= Task objective =
Return each line of the data below unchanged, please.

= Given information =

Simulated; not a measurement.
{"formula": "NaLiRuCl6", "space_group": "P-31c", "property": "band gap", "method": {"name": "HSE06, without phonons or spin–orbit coupling", "program": "dft", "known_error": "In our one test on a magnet of a 4d or 5d metal HSE06's gap was about 2 eV wider than the measured one, and in 44 magnetic insulators of 3d metals it missed by 0.7 eV on average."}, "notes": ["Whether the gap is direct is judged in the zone of the magnetic cell, which is twice as large as the crystal's primitive cell and folds its bands.", "The remaining notes are on the crystal's structure and ground state.", "r²SCAN can choose the wrong magnetic order, or give one to a crystal that really has none."], "caution": "The crystal's structure or ground state is in some doubt; see the notes after the results.", "values": {"band_gap_eV": 1.74, "gap_type": "direct", "least_direct_gap_eV": 1.74}, "structure": {"cell": {"a": 6.315, "c": 11.975}, "sites": [["Na", "2b", 0, 0, 0], ["Li", "2c", "1/3", "2/3", 0.25], ["Ru", "2d", "2/3", "1/3", 0.25], ["Cl", "12i", 0.0233, 0.3717, 0.6373]], "relaxed_in": "r²SCAN", "starting_structure": "a calculated one from the Alexandria database"}, "ground_state": {"method": "r²SCAN", "program": "dft", "energy_above_hull_meV_per_atom": 15, "band_gap_eV": 0.43, "magnetic_order": "antiferromagnetic"}, "notes_on_the_results": {"notes": ["The remaining notes are on the crystal's structure and ground state.", "A distortion to a lower symmetry strains the crystal by up to 0.3% and shifts atoms by up to 0.02 Å, which is averaged out in the structure that is given.", "The ground state leaves out spin–orbit coupling, which is strong on Ru, and can change or remove the moments, and with them the order and any gap."]}, "run_times": {"this_property": ["HSE06 single point with band energies (36 atoms, 12 k-points, bands at 6 k-points, spin-polarised): 2.0 min on 32 vCPUs (Intel Xeon)."]}}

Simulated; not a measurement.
{"formula": "Ag2SnBi", "space_group": "Pbcm", "property": "orbital make-up of the electronic states", "method": {"name": "r²SCAN+rVV10, with Löwdin's projections of the states", "program": "our DFT code", "known_error": "In our tests on 61 crystals, our DFT code and VASP agreed within 0.05 eV on a centre and 1 point on a share nine times in ten, but another choice of orbitals often changes a share by 10 to 60% of itself, and typically moves a centre by 0.1 eV, or by 0.3 for an early metal's d and 0.7 for a metal's p."}, "notes": ["Our DFT code projects the states on free atoms' orbitals, made orthogonal by Löwdin's method, and our own script averages over energy, so counts and shares are approximate.", "A shell's centre is the mean energy of the middle 80% of its filled states, over all its element's atoms, and its marks are the means around their 10% and 90% points. Its count includes its share of the bonds, so a formally empty shell has one too.", "Energies are from the Fermi level, and states are counted down to −12 eV, or −17 for Sn 5s, Sn 5p, Bi 6s and Bi 6p. A shell may have gaps between its marks, so its centre is a mean and needn't be a level. Weight in a distant band can pull a mark far out, and the centre too.", "Densities of states are of both spins, and are converged to about 5%, except beside narrow peaks and in dips. Those at the Fermi level are averaged over about 0.1 eV, so beside a steep edge they take in its tail.", "The rest of the states lies in shells that aren't named, such as most elements' outer s, or in no orbital, as between the atoms. Most metals' empty p shells aren't projected on, so their neighbours' counts and shares take in part of that weight.", "These states are calculated without spin–orbit coupling, which would split Bi 6p and Sn 5p."], "values": {"filled_shells": {"Ag 4d": {"electrons_per_atom": 9.8, "centre_eV": -5.26, "lower_mark_eV": -6.2, "upper_mark_eV": -4.2}, "Sn 5s": {"electrons_per_atom": 1.7, "centre_eV": -7.12, "lower_mark_eV": -9.1, "upper_mark_eV": -2.0}, "Sn 5p": {"electrons_per_atom": 2.7, "centre_eV": -2.87, "lower_mark_eV": -6.3, "upper_mark_eV": -0.5}, "Bi 6s": {"electrons_per_atom": 1.9, "centre_eV": -10.98, "lower_mark_eV": -12.1, "upper_mark_eV": -5.2}, "Bi 6p": {"electrons_per_atom": 3.4, "centre_eV": -2.83, "lower_mark_eV": -5.9, "upper_mark_eV": -0.6}}, "states_at_the_fermi_level_per_eV_per_atom": 0.35, "mean_states_per_eV_per_atom_in_ranges_from_the_fermi_level": {"−1.5 to 0 eV": 0.41, "−0.3 to 0 eV": 0.4, "0 to 0.3 eV": 0.33, "0 to 1.5 eV": 0.39}, "shares_at_the_fermi_level_percent": {"Bi 6p": 38, "Sn 5p": 37, "Ag 4d": 8, "Sn 5s": 5, "Bi 6s": 2, "the rest": 10}, "states_at_the_fermi_level_per_eV_per_atom_of_its_element": {"Ag 4d": 0.056, "Sn 5s": 0.064, "Sn 5p": 0.52, "Bi 6s": 0.025, "Bi 6p": 0.52}}, "structure": {"cell": {"a": 9.049, "b": 7.601, "c": 5.567}, "sites": [["Ag", "4c", 0.1252, 0.25, 0], ["Ag", "4c", 0.6522, 0.25, 0], ["Sn", "4d", 0.1103, 0.5813, 0.25], ["Bi", "4d", 0.385, 0.0944, 0.25]], "relaxed_in": "r²SCAN+rVV10", "starting_structure": "a calculated one from the Alexandria database"}, "ground_state": {"method": "r²SCAN+rVV10", "program": "our DFT code", "energy_above_hull_meV_per_atom": 97, "magnetic_order": "none"}, "notes_on_the_results": {"notes": ["Within 1.5 eV of the Fermi level the density of states, per eV and atom and averaged over about 0.1 eV, is highest (0.51) at the lower end of that range. Within 1.5 eV of the Fermi level it is lowest (0.32) at +0.20 eV."]}, "run_times": {"this_property": ["Our DFT code, r²SCAN+rVV10 single point with density of states (16 atoms, 140 k-points, 864-point k-mesh for the density of states): 98 s on 16 vCPUs (Intel Xeon)."]}}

= Solution =
Simulated; not a measurement.
{"formula": "NaLiRuCl6", "space_group": "P-31c", "property": "band gap", "method": {"name": "HSE06, without phonons or spin–orbit coupling", "program": "dft", "known_error": "In our one test on a magnet of a 4d or 5d metal HSE06's gap was about 2 eV wider than the measured one, and in 44 magnetic insulators of 3d metals it missed by 0.7 eV on average."}, "notes": ["Whether the gap is direct is judged in the zone of the magnetic cell, which is twice as large as the crystal's primitive cell and folds its bands.", "The remaining notes are on the crystal's structure and ground state.", "r²SCAN can choose the wrong magnetic order, or give one to a crystal that really has none."], "caution": "The crystal's structure or ground state is in some doubt; see the notes after the results.", "values": {"band_gap_eV": 1.74, "gap_type": "direct", "least_direct_gap_eV": 1.74}, "structure": {"cell": {"a": 6.315, "c": 11.975}, "sites": [["Na", "2b", 0, 0, 0], ["Li", "2c", "1/3", "2/3", 0.25], ["Ru", "2d", "2/3", "1/3", 0.25], ["Cl", "12i", 0.0233, 0.3717, 0.6373]], "relaxed_in": "r²SCAN", "starting_structure": "a calculated one from the Alexandria database"}, "ground_state": {"method": "r²SCAN", "program": "dft", "energy_above_hull_meV_per_atom": 15, "band_gap_eV": 0.43, "magnetic_order": "antiferromagnetic"}, "notes_on_the_results": {"notes": ["The remaining notes are on the crystal's structure and ground state.", "A distortion to a lower symmetry strains the crystal by up to 0.3% and shifts atoms by up to 0.02 Å, which is averaged out in the structure that is given.", "The ground state leaves out spin–orbit coupling, which is strong on Ru, and can change or remove the moments, and with them the order and any gap."]}, "run_times": {"this_property": ["HSE06 single point with band energies (36 atoms, 12 k-points, bands at 6 k-points, spin-polarised): 2.0 min on 32 vCPUs (Intel Xeon)."]}}

Simulated; not a measurement.
{"formula": "Ag2SnBi", "space_group": "Pbcm", "property": "orbital make-up of the electronic states", "method": {"name": "r²SCAN+rVV10, with Löwdin's projections of the states", "program": "our DFT code", "known_error": "In our tests on 61 crystals, our DFT code and VASP agreed within 0.05 eV on a centre and 1 point on a share nine times in ten, but another choice of orbitals often changes a share by 10 to 60% of itself, and typically moves a centre by 0.1 eV, or by 0.3 for an early metal's d and 0.7 for a metal's p."}, "notes": ["Our DFT code projects the states on free atoms' orbitals, made orthogonal by Löwdin's method, and our own script averages over energy, so counts and shares are approximate.", "A shell's centre is the mean energy of the middle 80% of its filled states, over all its element's atoms, and its marks are the means around their 10% and 90% points. Its count includes its share of the bonds, so a formally empty shell has one too.", "Energies are from the Fermi level, and states are counted down to −12 eV, or −17 for Sn 5s, Sn 5p, Bi 6s and Bi 6p. A shell may have gaps between its marks, so its centre is a mean and needn't be a level. Weight in a distant band can pull a mark far out, and the centre too.", "Densities of states are of both spins, and are converged to about 5%, except beside narrow peaks and in dips. Those at the Fermi level are averaged over about 0.1 eV, so beside a steep edge they take in its tail.", "The rest of the states lies in shells that aren't named, such as most elements' outer s, or in no orbital, as between the atoms. Most metals' empty p shells aren't projected on, so their neighbours' counts and shares take in part of that weight.", "These states are calculated without spin–orbit coupling, which would split Bi 6p and Sn 5p."], "values": {"filled_shells": {"Ag 4d": {"electrons_per_atom": 9.8, "centre_eV": -5.26, "lower_mark_eV": -6.2, "upper_mark_eV": -4.2}, "Sn 5s": {"electrons_per_atom": 1.7, "centre_eV": -7.12, "lower_mark_eV": -9.1, "upper_mark_eV": -2.0}, "Sn 5p": {"electrons_per_atom": 2.7, "centre_eV": -2.87, "lower_mark_eV": -6.3, "upper_mark_eV": -0.5}, "Bi 6s": {"electrons_per_atom": 1.9, "centre_eV": -10.98, "lower_mark_eV": -12.1, "upper_mark_eV": -5.2}, "Bi 6p": {"electrons_per_atom": 3.4, "centre_eV": -2.83, "lower_mark_eV": -5.9, "upper_mark_eV": -0.6}}, "states_at_the_fermi_level_per_eV_per_atom": 0.35, "mean_states_per_eV_per_atom_in_ranges_from_the_fermi_level": {"−1.5 to 0 eV": 0.41, "−0.3 to 0 eV": 0.4, "0 to 0.3 eV": 0.33, "0 to 1.5 eV": 0.39}, "shares_at_the_fermi_level_percent": {"Bi 6p": 38, "Sn 5p": 37, "Ag 4d": 8, "Sn 5s": 5, "Bi 6s": 2, "the rest": 10}, "states_at_the_fermi_level_per_eV_per_atom_of_its_element": {"Ag 4d": 0.056, "Sn 5s": 0.064, "Sn 5p": 0.52, "Bi 6s": 0.025, "Bi 6p": 0.52}}, "structure": {"cell": {"a": 9.049, "b": 7.601, "c": 5.567}, "sites": [["Ag", "4c", 0.1252, 0.25, 0], ["Ag", "4c", 0.6522, 0.25, 0], ["Sn", "4d", 0.1103, 0.5813, 0.25], ["Bi", "4d", 0.385, 0.0944, 0.25]], "relaxed_in": "r²SCAN+rVV10", "starting_structure": "a calculated one from the Alexandria database"}, "ground_state": {"method": "r²SCAN+rVV10", "program": "our DFT code", "energy_above_hull_meV_per_atom": 97, "magnetic_order": "none"}, "notes_on_the_results": {"notes": ["Within 1.5 eV of the Fermi level the density of states, per eV and atom and averaged over about 0.1 eV, is highest (0.51) at the lower end of that range. Within 1.5 eV of the Fermi level it is lowest (0.32) at +0.20 eV."]}, "run_times": {"this_property": ["Our DFT code, r²SCAN+rVV10 single point with density of states (16 atoms, 140 k-points, 864-point k-mesh for the density of states): 98 s on 16 vCPUs (Intel Xeon)."]}}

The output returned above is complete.